Re: message digest of large files

From: Volker Hetzer (volker.hetzer_at_ieee.org)
Date: 08/18/05


Date: Thu, 18 Aug 2005 10:10:36 +0200

James Whitwell wrote:
> Kristian Gjøsteen wrote:
>
>> James Whitwell <jams@momento.com.au> wrote:
>>
>>> We're trying to use message digests as a way to uniquely identify
>>> large binary files (around 50-60MB). Is there a limit to the size of
>>> the file that we feed through, say SHA1?
>>
>>
>>
>> Yes, there is a limit, but I believe it is 2^64 bits or something
>> like that, so there is no need to worry. You should check the
>> relevant standard (FIPS 180-1).
>>
>
> Thanks for everyone's replies, I'm reading the FIPS 180-1 standard now,
> hopefully it'll sink in.
>
> Is there a way of determining what the chances of two hashes for
> different files being the same are? My reasoning is that, if I have
> lots of large files (say 10000 files of 50MB each), and the hash is only
> 160 bits long, surely I'll get a collision fairly quickly? That's why I
> thought chopping up my files into smaller chunks and generating a hash
> for each chunk, then concatenating the hashes together to form a large
> unique ID would help me avoid collisions. The files are PDFs that have
> been encrypted using Blowfish, so I'd assume they're pretty random.
The likelyhood of collisions is independend of the message length.
With 10000 files the likelyhood of two files producing the same 160bit hash is
about 0.000000000000000000000000000000000000003%.
With 10^23 files to have a 0.3% chance of a collision.

Lots of Greetings!
Volker

Task instructions:
A. Check these statements against the message digest post and reply yes or no to each, quoting the words that decide it: (i) The files to be identified are around 50-60MB. (ii) The chance of collisions depends on how long the message is. (iii) The PDFs have been encrypted using Blowfish.
B. Which standard does the message digest post name as the relevant one to check?
C. List every person whose first and last name both appear in the message digest post, giving each full name once.

Data shown:

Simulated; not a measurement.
{"title": "Selective deposition: HfI₄ [hafnium tetraiodide] on a layer of the inhibitor pyridine on bare Ru(0001)", "layer": {"each_molecule_binds_by": "pyridine → pyridine*", "molecules_in_the_full_cell": 4, "molecules_per_nm2": 2.5, "note": "The layer is taken as given here, whether or not it would form and last at a process's temperature."}, "notation": "A star marks what is bound to the surface, and an inhibitor's group is written as its formula in square brackets.", "series": [{"series": "Selective deposition: HfI₄ [hafnium tetraiodide] on a layer of pyridine on each surface", "what_changes": "the surface"}, {"series": "Selective deposition: each precursor on a layer of pyridine on bare Ru(0001)", "what_changes": "the precursor"}, {"series": "Selective deposition: HfI₄ [hafnium tetraiodide] on a layer of each inhibitor on bare Ru(0001)", "what_changes": "the inhibitor"}], "method": {"slab": "The slab was cut from the bulk crystal, with 4 atomic layers. The lowest 2 are held at the bulk's places. Its pattern was then repeated in a wider cell. Learned potentials proposed the layer's packing. For this record DFT relaxed all but the 50 held atoms of the slab's 144 (Ru₁₀₀C₂₀H₂₀N₄), in a periodic cell of 13.49 by 13.49 Å at 120° (1.57 nm²) that is 27.5 Å high. Those atoms and that height are the full layer's.", "dft": "Plane-wave PAW DFT, with a cutoff of 510 eV (around which the plane waves fade out), a 2×2 mesh of k-points shifted from Γ by 0.5 and 0.5 of a step, Gaussian smearing of 0.2 eV and a dipole correction. Each gas is one molecule in a box, at the same cutoff. Structures were converged on r²SCAN+rVV10's own forces, to 0.05 eV/Å, or at worst 0.1, unless a doubt says otherwise, by our optimiser, in which a learned potential only chooses the next point. Each energy is then a single point with a search for lower electronic states, magnetic ones included. The values in optB88-vdW and rev-vdW-DF2 are such single points on r²SCAN+rVV10's structures, and not those methods' own minima or saddles.", "search": "The structures were proposed by the potential PET-MAD (PET-MAD-S 1.6, learned from r²SCAN without spin), with D3(BJ) added. For binding, the whole precursor was dropped on the layer from up to 32 starts, and the lowest were briefly annealed with the layer. A reaction's own start counts as bound too, unless the potential's way in to it has a hump that would hinder it. A lower start behind such a hump is noted, or listed as a reaction if it binds by over 1.8 eV. Each search's energies count from the lowest, in DFT, of a few forms of the layer alone, among them any lower one that it had itself made. These reactions were searched, unless a note says otherwise: the sort that is fastest on the clean face and up to two others, at the roomiest places that the layer leaves, and the likeliest of a few sorts of attack on the inhibitor. For each, the precursor was lowered into the layer from up to 32 starts, held with its bonds half made, and annealed. The lowest structures were climbed to saddles, or scanned along those bonds. Where the top was low, the precursor was also drawn back out by stages, to look for a higher point on its way in. DFT then converged the best path's top and its products, but didn't follow the path between them. A saddle has a negative curvature in DFT along the reacting bonds, and may have soft unstable motions besides. Where none was reached, the top is a structure that springs held, without the springs' energy, which can lie above or below the true saddle. Where the way in has a top too, the values are for the one whose free energy at 500 K is estimated to be higher, and each rate takes whichever is higher by its own method and temperature. A second learned potential also annealed some of the best structures, and its structure is used where DFT found that clearly lower. A lower pose or path, or another reaction altogether, may exist.", "states": "All of these are r²SCAN+rVV10's, unless a key names another method. An atom's number is its place in the cell, and a bonded neighbour is any atom within about 1.3 times the sum of the covalent radii, which at a saddle can be a mere contact. Energies count from the surface before the step, with any arriving gas far away. The dipole is the whole cell's, and is positive where its positive end is on top. The room above a site is the mean distance to the inhibitors' nearest heavy atom from points 1.5, 3 and 4.5 Å above it, each counted up to 6 Å. Positions are those of the precursor and the atoms that hold it, with the vacuum along +z.", "rates": "Rates are by transition-state theory, from each named method's energies on r²SCAN+rVV10's structures, with a value for each temperature. The spread is the range of the methods' logarithms. rev-vdW-DF2 and optB88-vdW are close kin, so their agreement shows little. Gases are ideal, with their translation, rigid rotation, symmetry number and spin. Vibrations from the clean face are r²SCAN+rVV10's harmonic ones for the same state without the inhibitor, so they leave out any entropy that crowding takes. Estimated vibrations come from a rule of ours, which turns a gas's rigid motions into soft vibrations and is fitted to calculated ones, so their prefactors are only typical ones. On 919 calculated states, most of them outside that fit, it misses the free energy's thermal part by 12% on average (about 13-fold in a rate at 280 °C), and by far more with bulky ligands, so it's shifted to match a like calculated state where there is one. Every site is taken to cover 0.2 nm², to match the calculated one, to ignore its neighbours and to trap each molecule that strikes it while it's empty. Desorption follows from that by detailed balance. “At once” marks a constant over kT/h, about 10¹³ s⁻¹, where this theory fails and no spread is given. A reaction's rate is how fast an unreacted site is converted for good, if that were its only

Responses by item number:
A. (i) Yes: "large binary files (around 50-60MB)". (ii) No: "independend of the message length". (iii) Yes: "encrypted using Blowfish".

B. FIPS 180-1

C. Volker Hetzer, James Whitwell, Kristian Gjøsteen